# [Exercise directions]
According to the Lincoln National Park itinerary below, which road should visitors follow south from Port Lincoln to get to the park entrance?

# [Exercise text]
Want to make the most of your visit to this iconic park? We’ve got you covered with this one-day itinerary.
Known for its spectacular ocean views and rugged offshore islands,
Lincoln National Park is one of South Australia’s many true beauties.
The park sits on the south-eastern tip of the Eyre Peninsula, just south of the regional city of Port Lincoln.
While it’s an 8-hour, 680-kilometre drive from Adelaide the park’s magnificent scenery and tranquil beaches will totally make it worth every ‘are we there yet?’ from the backseat of the car.
If you’re in Adelaide or can make your way there, you can also choose to cut down your travel time by flying from Adelaide Airport to Port Lincoln in about 50-minutes.
Lincoln National Park has something for everyone. If you’re feeling up for an adventure, you can go hiking, fishing or four-wheel-driving, but if you’re after a more relaxing time, soak up the sun on the beach or cool off in the clear, blue waters.
You’ll find plenty of opportunities for bird and wildlife watching and practicing your
photography skills too.
To help you plan your visit, here are some ideas on how to spend a day in the park:
Before you go
Before you start your day of adventure, make sure you buy your vehicle entry pass. You can buy it
online before you head to the park or from the Port Lincoln Visitor Information Centre.
Lincoln is renowned for its rugged beauty and wilderness – but this also means there’s limited facilities available onsite, so you’ll need to be prepared.
Make sure you pack enough drinking water and food as there are no shops located in the park. It’s also a good idea to pack sun protection (a hat, sunglasses and sunscreen) and insect repellent. If you’re planning on hiking it’s also essential you wear suitable footwear and clothing, such as long pants.
When you get there
When you are all prepared and ready to go, travel to Port Lincoln and head south on Proper Bay Road until you reach the park entrance.
As you head deeper into the park, keep your eyes focussed on the road as the abundant wildlife may make an appearance. It’s best to be a little cautious and keep to the set speed limits – for your safety and the
safety of our widlife.
Before the sun gets too hot, go for a morning walk or hike. Head to the Stamford Hill Day Visit area carpark, where you’ll have the choice of two walks:
Easy walk – Surfleet Cove Loop (1.5 hours return, 4.8 km)
The Surfleet Cove Loop is an ideal trail for the whole family. It’s a scenic walk along the shores of Proper Bay and Surfleet Cove, which returns through eucalypt and tea-tree woodland.
Top tip: Take an optional detour at Surfleet Cove and follow the coast to Surfleet Point for views of Boston Island and Boston Bay.

# [Dataset content]
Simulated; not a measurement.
{"material": "amorphous La₀.₉Zr₀.₁O₁.₅₅ on GaN", "family": "amorphous insulators on GaN and silicon carbide", "design": {"channel": "GaN", "host": "La", "guest": "Zr", "share": 0.1, "nitrogen": 0}, "what": "one cell of amorphous La₀.₉Zr₀.₁O₁.₅₅", "formula": "La32Zr4O56", "method": "Quenched from the melt with the learned potential PET-MAD, which also gave the vibrations, and relaxed with its cell in r²SCAN (our DFT code). The gap with vibrations is from one snapshot, so its difference from the gap at rest is noisy. A gap is at Γ. It passes over one filled level for every 20 anions, and up to as many empty ones that are spread over fewer than ten atoms. The optical permittivity is from r²SCAN in VASP.", "check_against_measurements": {"summary": "Barriers for holes were compared with 18 photoemission values from three groups, mostly of simple oxides on GaN. A change of insulator within one group's values was 0.63 eV off, against 1.03 eV for predicting no change, but among the metal oxides alone it was hardly better than predicting no change. Barriers for electrons failed the same check (1.6 eV off, no better than no change), and oxynitrides, the interface's own dipole and the other properties are unchecked.", "properties": {"barrier for holes": {"bar": "missed, with an error in a change of 0.63 eV, where 0.5 was allowed and predicting no change gives 1.03", "least_change_taken_as_resolved": "0.65 eV"}}, "failed": {"barrier for electrons": "an error in a change of 1.63 eV, against a bar of 0.50 and 1.60 for predicting no change"}}, "known_limit": "Against 12 measured cases on GaN and SiC, ten of this method's conduction edges were within about 0.8 eV, as often high as low. MgO's was about 3 eV too low, and that of an oxide of Al and Ti 1.5 eV too high. So a change in the barrier for electrons between insulators was no better than predicting none.", "caveats": ["By our own rule, a cell is partly crystallised if its cations' strongest Bragg peak is over half a perfect crystal's. Glassy ones have 0.15 to 0.4 of it, and some lie between.", "The hybrid's gaps of these glasses can miss those of real films by about 2 eV either way. Silica's is 9.9 eV against a measured 8.9 (Afanas'ev and Stesmans, 2000), and MgO's barriers on GaN are 2.3 eV for holes and 0.1 for electrons, against a measured 1.2 and 2.8 (Supardan and colleagues, 2019)."], "quench_ps": 13.8, "partly_crystallised": true, "density_g_cm3": 6.198, "optical_permittivity_zz": 4.339, "gap_ev": {"r2scan": 3.834, "hse06": 4.819, "dielectric_dependent_pbe0": 5.39, "dielectric_dependent_pbe0_with_vibrations": 5.335}, "cations": {"La": {"anions_around": 6.531, "median_bond_angstrom": 2.455}, "Zr": {"anions_around": 5.75, "median_bond_angstrom": 2.113}}, "largest_force_left_ev_angstrom": 0.033, "structure_from_learned_potential": {"lattice_angstrom": [[11.484, 0.0, 0.0], [0.0, 11.484, 0.0], [0.0, 0.0, 11.484]], "sites_fractional": [["O", 0.3797, 0.1085, 0.5641], ["O", 0.249, 0.0958, 0.2593], ["Zr", 0.6693, 0.9754, 0.1197], ["La", 0.7294, 0.5417, 0.1932], ["O", 0.0376, 0.7523, 0.7604], ["La", 0.521, 0.2305, 0.6634], ["La", 0.176, 0.7115, 0.3504], ["La", 0.4854, 0.2277, 0.0262], ["O", 0.1938, 0.5332, 0.4751], ["O", 0.0293, 0.2534, 0.5065], ["O", 0.3883, 0.9455, 0.3702], ["O", 0.6295, 0.9496, 0.9486], ["O", 0.6492, 0.7297, 0.7814], ["La", 0.3529, 0.5664, 0.1256], ["La", 0.5757, 0.7281, 0.989], ["O", 0.0912, 0.2425, 0.0128], ["O", 0.047, 0.8871, 0.2845], ["O", 0.5006, 0.5357, 0.8918], ["O", 0.7851, 0.8762, 0.2099], ["La", 0.7249, 0.5489, 0.5214], ["La", 0.7651, 0.0927, 0.8425], ["O", 0.2296, 0.7315, 0.1319], ["O", 0.2454, 0.9412, 0.7649], ["Zr", 0.3826, 0.1363, 0.3832], ["O", 0.1358, 0.7841, 0.533], ["O", 0.9883, 0.6286, 0.3169], ["O", 0.6658, 0.3535, 0.1166], ["La", 0.8679, 0.803, 0.3935], ["O", 0.1663, 0.5413, 0.9614], ["O", 0.4846, 0.8441, 0.6592], ["La", 0.1801, 0.1031, 0.8916], ["O", 0.0236, 0.1289, 0.7484], ["O", 0.3695, 0.0648, 0.0028], ["O", 0.5535, 0.1867, 0.4306], ["O", 0.3369, 0.2204, 0.7956], ["La", 0.016, 0.3972, 0.9095], ["La", 0.206, 0.2219, 0.6151], ["O", 0.9091, 0.9887, 0.4874], ["O", 0.5287, 0.8705, 0.1583], ["O", 0.8034, 0.7267, 0.5905], ["La", 0.6971, 0.4271, 0.9028], ["Zr", 0.6761, 0.8558, 0.65], ["O", 0.1512, 0.9457, 0.013], ["O", 0.3697, 0.6445, 0.329], ["La", 0.467, 0.6445, 0.7129], ["La", 0.2193, 0.2814, 0.1723], ["La", 0.9718, 0.9139, 0.1011], ["O", 0.9226, 0.4763, 0.5348], ["O", 0.7397, 0.6069, 0.9961], ["La", 0.3195, 0.931, 0.1494], ["La", 0.0449, 0.4179, 0.3834], ["La", 0.9166, 0.3127, 0.6595], ["O", 0.2756, 0.2767, 0.4265], ["La", 0.1931, 0.7622, 0.8972], ["La", 0.3904, 0.4716, 0.4439], ["La", 0.0944, 0.5975, 0.6389], ["O", 0.9772, 0.7466, 0.9988], ["O", 0.4273, 0.4155, 0.6413], ["La", 0.8525, 0.7045, 0.8318], ["O", 0.8239, 0.9117, 0.7489], ["La", 0.8715, 0.2444, 0.1257], ["La", 0.0178, 0.936, 0.6594], ["O", 0.3997, 0.7954, 0.9164], ["La", 0.5395, 0.762, 0.3449], ["La", 0.3097, 0.9065, 0.562], ["La", 0.7333, 0.0937, 0.4834], ["La", 0.4512, 0.9688, 0.8274], ["O", 0.1932, 0.4806, 0.2263], ["O", 0.157, 0.0388, 0.5354], ["O", 0.8265, 0.0543, 0.0442], ["La", 0.0578, 0.0831, 0.3724], ["O", 0.9159, 0.4453, 0.1005], ["O", 0.6269, 0.0309, 0.6914], ["La", 0.0436, 0.5996, 0.1211], ["O", 0.7324, 0.2491, 0.6251], ["O", 0.6239, 0.4343, 0.3607], ["O", 0.7768, 0.2125, 0.317], ["O", 0.8434, 0.2785, 0.9084], ["La", 0.3137, 0.431, 0.8352], ["O", 0.5989, 0.2351, 0.8588], ["O", 0.5497, 0.6251, 0.165], ["O", 0.4339, 0.2657, 0.2474], ["O", 0.2682, 0.6265, 0.7435], ["O", 0.8631, 0.4978, 0.7907], ["O", 0.5314, 0.6208, 0.5206], ["O", 0.7242, 0.6621, 0.3569], ["Zr", 0.6134, 0.2786, 0.2843], ["O", 0.604, 0.1241, 0.1678], ["O", 0.348, 0.3742, 0.0328], ["O", 0.0318, 0.2509, 0.2546], ["O", 0.1231, 0.3933, 0.7314], ["O", 0.6719, 0.8929, 0.4735]]}, "structure_after_r2scan": {"lattice_angstrom": [[11.412, -0.003, -0.037], [-0.003, 11.307, -0.1], [-0.037, -0.1, 11.849]], "sites_fractional": [["O", 0.3852, 0.1149, 0.5563], ["O", 0.2597, 0.0907, 0.2524], ["Zr", 0.6696, 0.972, 0.1203], ["La", 0.7264, 0.5401, 0.188], ["O", 0.0356, 0.7497, 0.761], ["La", 0.5255, 0.2304, 0.666], ["La", 0.1816, 0.719, 0.357], ["La", 0.4913, 0.2342, 0.0274], ["O", 0.1984, 0.5289, 0.4762], ["O", 0.0294, 0.2584, 0.5101], ["O", 0.3847, 0.9389, 0.378], ["O", 0.6309, 0.9373, 0.9531], ["O", 0.6483, 0.7193, 0.7705], ["La", 0.3465, 0.5681, 0.13], ["La", 0.5712, 0.7208, 0.9821], ["O", 0.0887, 0.2458, 0.0127], ["O", 0.045, 0.8919, 0.2912], ["O", 0.5023, 0.524, 0.8708], ["O", 0.7872, 0.8797, 0.2116], ["La", 0.7306, 0.5485, 0.5105], ["La", 0.776, 0.0876, 0.8462], ["O", 0.2218, 0.7381, 0.1434], ["O", 0.2474, 0.9405, 0.7717], ["Zr", 0.3871, 0.1328, 0.3797], ["O", 0.143, 0.7861, 0.538], ["O", 0.9932, 0.6324, 0.3207], ["O", 0.6709, 0.3432, 0.1189], ["La", 0.8669, 0.8073, 0.3907], ["O", 0.1662, 0.5478, 0.969], ["O", 0.4834, 0.8434, 0.6666], ["La", 0.1723, 0.1065, 0.8852], ["O", 0.9897, 0.1148, 0.7641], ["O", 0.3666, 0.0744, 0.9967], ["O", 0.5569, 0.1836, 0.4227], ["O", 0.3299, 0.221, 0.7904], ["La", 0.0126, 0.4055, 0.9153], ["La", 0.2197, 0.2422, 0.6075], ["O", 0.9106, 0.9929, 0.4903], ["O", 0.5321, 0.8621, 0.1584], ["O", 0.8035, 0.7331, 0.5808], ["La", 0.6978, 0.4248, 0.8934], ["Zr", 0.6747, 0.855, 0.6479], ["O", 0.1488, 0.951, 0.0097], ["O", 0.3727, 0.6435, 0.3274], ["La", 0.467, 0.6336, 0.6986], ["La", 0.2207, 0.2759, 0.1717], ["La", 0.9767, 0.9188, 0.1089], ["O", 0.9303, 0.4837, 0.5388], ["O", 0.739, 0.6034, 0.9903], ["La", 0.3261, 0.9309, 0.1363], ["La", 0.0454, 0.4209, 0.3823], ["La", 0.9183, 0.3179, 0.6594], ["O", 0.2682, 0.2668, 0.416], ["La", 0.1875, 0.7633, 0.8987], ["La", 0.3917, 0.4628, 0.4301], ["La", 0.0987, 0.5993, 0.6373], ["O", 0.9744, 0.7511, 0.001], ["O", 0.409, 0.4029, 0.6245], ["La", 0.8501, 0.707, 0.8343], ["O", 0.8203, 0.9035, 0.7507], ["La", 0.8782, 0.2443, 0.1253], ["La", 0.0128, 0.9341, 0.6584], ["O", 0.3904, 0.8062, 0.9403], ["La", 0.5391, 0.7682, 0.344], ["La", 0.3134, 0.9162, 0.5708], ["La", 0.7348, 0.0986, 0.4843], ["La", 0.4509, 0.9702, 0.8366], ["O", 0.1927, 0.4784, 0.2305], ["O", 0.1565, 0.0476, 0.5527], ["O", 0.8253, 0.0525, 0.0455], ["La", 0.0653, 0.0861, 0.3835], ["O", 0.9184, 0.4486, 0.1104], ["O", 0.6348, 0.0349, 0.6886], ["La", 0.0428, 0.6083, 0.128], ["O", 0.7256, 0.2745, 0.6188], ["O", 0.6494, 0.4287, 0.3524], ["O", 0.7759, 0.1891, 0.3065], ["O", 0.8433, 0.2819, 0.9161], ["La", 0.3103, 0.4308, 0.8422], ["O", 0.5972, 0.2271, 0.8595], ["O", 0.5453, 0.6143, 0.1506], ["O", 0.4352, 0.2835, 0.2564], ["O", 0.2704, 0.6236, 0.7506], ["O", 0.8643, 0.4969, 0.791], ["O", 0.5321, 0.6118, 0.5146], ["O", 0.7222, 0.6648, 0.3499], ["Zr", 0.6186, 0.2715, 0.2794], ["O", 0.5822, 0.1146, 0.1683], ["O", 0.3464, 0.3759, 0.0341], ["O", 0.0352, 0.2453, 0.2581], ["O", 0.1177, 0.3903, 0.7398], ["O", 0.6661, 0.8983, 0.4764]]}, "run_times": ["r²SCAN and HSE06 on the channel's crystal in our DFT code (4 atoms): 11 s on 16 vCPUs (Intel Xeon).", "melt, quench and vibrations of the glass with PET-MAD, 6 runs (92 atoms): 1,346 to 2,226 s each on 4 vCPUs (AMD EPYC).", "r²SCAN relaxation of the glass in our DFT code, 6 runs (92 atoms): 296 to 988 s each on 16 vCPUs (AMD EPYC, Intel Xeon).", "levels of the glass in our DFT code, once with HSE06 and twice with dielectric-dependent PBE0, 6 runs (92 atoms): 270 to 587 s each on 16 vCPUs (AMD EPYC, Intel Xeon).", "melt and quench of the insulator on the channel with PET-MAD, 10 runs (274 atoms): 1,052 to 1,967 s each on 16 vCPUs (AMD EPYC).", "r²SCAN relaxation of the stack in our DFT code, 10 runs (364 atoms): 692 to 1,546 s each on 16 vCPUs (AMD EPYC, Intel Xeon)."]}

# [Result below]
Proper Bay Road.